After that he drew pictures even more. However, when he showed his works to his mum, she was a bit bored this time, and didn't praise him very much.

Now he frantically drew pictures. He didn't look happy any more while drawing. His joy of drawing had gone, but he still kept drawing. His drawings had lost their original beauty. He was able to get enough appreciation from his mum....

Originally, he was drawing for nothing. He drew pictures, because he liked doing so.

His mother inadvertently ruined his original passion for drawings by saying that his drawings were good. After this, he drew pictures to get "reward" from his mother. His drawing had become merely means for reward. At the same time, he lost his joy and his drawings lost their beauty.

This real episode is introduced in a book written by Haruchika Noguchi (野口晴哉, 叱り方褒め方), a seitai practitioner. What was wrong in this example, then? You must be wondering. I did, when I read it.

Noguchi's answer is that instead of acknowledging the outcome of one's actions, you should appreciate the "angle" of his/her heart.

This "angle" of heart is rather hard to digest. By the word "angle", what he means is probably that there must be a reason or drive why one has started an action in the first place. If there is no "angle" at all, nothing would happen.

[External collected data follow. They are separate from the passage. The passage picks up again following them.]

First-principles data

When BiSbS2O2 (Cmcm) is calculated with HSE06 hybrid DFT, the formation energy per atom is -0.68 eV atom⁻¹.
crystal, space group, case, method, remark, result, expt.
monoclinic Sb8Te5S7, "Pm, no. 6", -, PBE+D3(BJ), -, theoretical density 5.623 g cm⁻³; mean NN distance 2.649 Å; unit-cell edge length a 11.21 Å; lattice constant b 4.001 Å; c-axis length 12.09 Å; conventional unit-cell parameter β 91.07 °, -
Zr3VC4, Pm-3m, "Mo substituting for V, 1 in 4", r2SCAN, -, unit-cell edge length a 4.602 Å; avg. dopant–NN distance (6 neighbors) 2.313 Å; volume change per atom 0.284 %, -
C38-type manganese aluminum germanide, -, "(100) facet, 3.8 Å film", LDA, doubtful: it includes the strain energy of another functional's geometry, surface energy σ 1.88 J/m2, -
rhombohedral GeSb2STe3, "R3m, no. 160", "I substitutional on S, 1 in 4", rev-vdW-DF2, -, computed maximum bandgap in the neighbourhood of the Fermi energy 0.285 eV; computed energy of the lowest unoccupied state relative to the highest occupied state 0.000 eV, -
NbMoS3Se, P3m1, "Br substituting for S (site 2 of 3), 1 in 12", PBE+D3(BJ), -, density of states within about 0.4 eV of the Fermi energy 0.347 states/eV per atom, -
monoclinic Ti2SiGe, "C2/m, no. 12", -, WC, -, density of states within about 0.2 eV of the Fermi energy 0.544 states/eV per atom; mean Fermi speed 3.365 10⁵ m/s, -
B1 magnesia, -, "(110) facet, 9.0 Å film", LDA (VWN), doubtful: it includes the strain energy of another functional's geometry, surface energy σ 2.45 J/m2, MgO (Fm-3m): surface energy 1.2 J/m² (298 K)
W2Mo2SeS3Te4, -, isolated sheet, r2SCAN, -, formation energy from the elements -0.46 eV/atom, -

There must be a direction in one's heart. Then you identify it, and acknowledge it. One of the good examples was to say, "You like drawing, don"t you?"

In Japanese, he used the phrase 心の角度. This can be translated into the angle of mind or the angle of heart. I chose heart, because heart is something special whereas mind is often associated with ego and reward.

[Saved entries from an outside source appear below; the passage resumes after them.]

DFT results

Compound; System; Method; Remark; Result
(101)-oriented α-cristobalite SiO2 with a single-silanol surface concentration of 4.9 × 10¹⁴ cm⁻²; "C atom (in C3H10N, which has no bond to the surface; bonded to 3 H and C) of reacted HNEtMe (turned into C3H10N (with H from the slab, with no bond to the surface)), at a coverage of 0.61/nm²"; r2SCAN+rVV10; other products may be lower; "bond distance R(C–H) 1.09 angstrom; C-C bond distance 1.51 angstrom; height relative to the topmost heavy atom of the surface before adsorption 1.9 angstrom"
bare α-Al2O3 (0001) substrate; "C atom (bonded to 3 H and Pt; one of 3 alike) of intact adsorbed Pt(MeCp)Me3, at a coverage of 0.73/nm²"; r2SCAN+rVV10; -; "bond distance R(C–H) 1.09 angstrom; bond distance R(C–Pt) 2.05 angstrom; height relative to the topmost heavy atom of the surface before adsorption 5.7 angstrom"
Ru(0001)-p(2×2)-O (θ = 1/4, hcp sites); C atom (bonded to 2 H, C and S) of intact adsorbed BuSH, at a coverage of 0.99/nm²; r2SCAN+rVV10; -; "bond distance R(C–H) 1.09 angstrom; C-C bond distance 1.52 angstrom; bond distance R(C–S) 1.84 angstrom; height relative to the topmost heavy atom of the surface before adsorption 2.3 angstrom"
Ir(111), with a quarter layer of O in fcc hollows (2×2); "C atom (in CH3Zn; bonded to 3 H and Zn) of reacted ZnMe2 (split into CH3Zn (on Ir) and CH3 (on Ir)), coverage 0.98 per nm²"; r2SCAN+rVV10; other products may be lower; "bond distance R(C–H) 1.09 angstrom; bond distance R(C–Zn) 1.93 angstrom; height relative to the topmost heavy atom of the surface before adsorption 2.9 angstrom"
monoclinic HfO2(-111) hydroxylated to 2.3 bridged and 2.3 terminal OH groups/nm²; "C atom (bonded to H and 2 N; C-N 1.33 Å) of intact adsorbed 1,2,4-triazole, at a coverage of 0.76/nm²"; r2SCAN+rVV10; -; "bond distance R(C–H) 1.08 angstrom; height relative to the topmost heavy atom of the surface before adsorption 2.3 angstrom"
Mo(110), with half a layer of O in threefold hollows (2×1); "C atom (bonded to H and 2 C; one of 5 alike) of intact adsorbed benzaldehyde, coverage 0.89 per nm²"; r2SCAN+rVV10; -; "bond distance R(C–H) 1.08 angstrom; C-C bond distance 1.39 angstrom; height relative to the topmost heavy atom of the surface before adsorption 3.0 angstrom"
Si(100)(2×1) with 0.5 ML OH and 0.5 ML H paired on each dimer, with OH confined to one side of the row; "C atom (in a molecule with no bond to the surface; bonded to 3 H and C; one of 2 alike) of intact adsorbed iPrOH, at a coverage of 0.85/nm²"; r2SCAN+rVV10; -; "bond distance R(C–H) 1.09 angstrom; C-C bond distance 1.51 angstrom; height relative to the topmost heavy atom of the surface before adsorption 2.3 angstrom"
bare W(110); C atom (bonded to H, N and C) of intact adsorbed pyridine, coverage 0.88 per nm²; r2SCAN+rVV10; -; "bond distance R(C–H) 1.09 angstrom; bond distance R(C–N) 1.38 angstrom; C-C bond distance 1.45 angstrom; height relative to the topmost heavy atom of the surface before adsorption 2.2 angstrom"
uncovered (111) face of CoSi2 with a terminal silicon–cobalt–silicon trilayer; C atom (bonded to 2 H and 2 C) of intact adsorbed EtCOOH, at a coverage of 0.91/nm²; r2SCAN+rVV10; at best metastable, as a reacted form is lower; "bond distance R(C–H) 1.10 angstrom; minimum C–C bond length 1.49 angstrom; longest C–C bond 1.52 angstrom; height relative to the topmost heavy atom of the surface before adsorption 4.1 angstrom"
bare RuAl(110); "C atom (bonded to H, 2 C and Ru, and to Ru of the surface; one of 2 alike) of intact adsorbed (benzene)(1,3-cyclohexadiene)ruthenium, coverage 1.00 per nm²"; r2SCAN+rVV10; "partly dissociated, with a bond stretched by over 18%; at best metastable, as a reacted form is lower"; "bond distance R(C–H) 1.19 angstrom; minimum C–C bond length 1.43 angstrom; longest C–C bond 1.46 angstrom; bond distance R(C–Ru) 2.10 angstrom; r(C_ads–Ru_surf) 2.24 angstrom; height relative to the topmost heavy atom of the surface before adsorption 2.3 angstrom"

This episode is about a small child, but the same principle may work for grown-ups. I'm sure you can find a plenty of examples of people who do things for reward without having joy. It's called operant conditioning. This way you can control animals and human beings.

In contrast, drawings for nothing is often associated with joy. I think this is pretty much what Zen monks are aiming to achieve in their daily lives.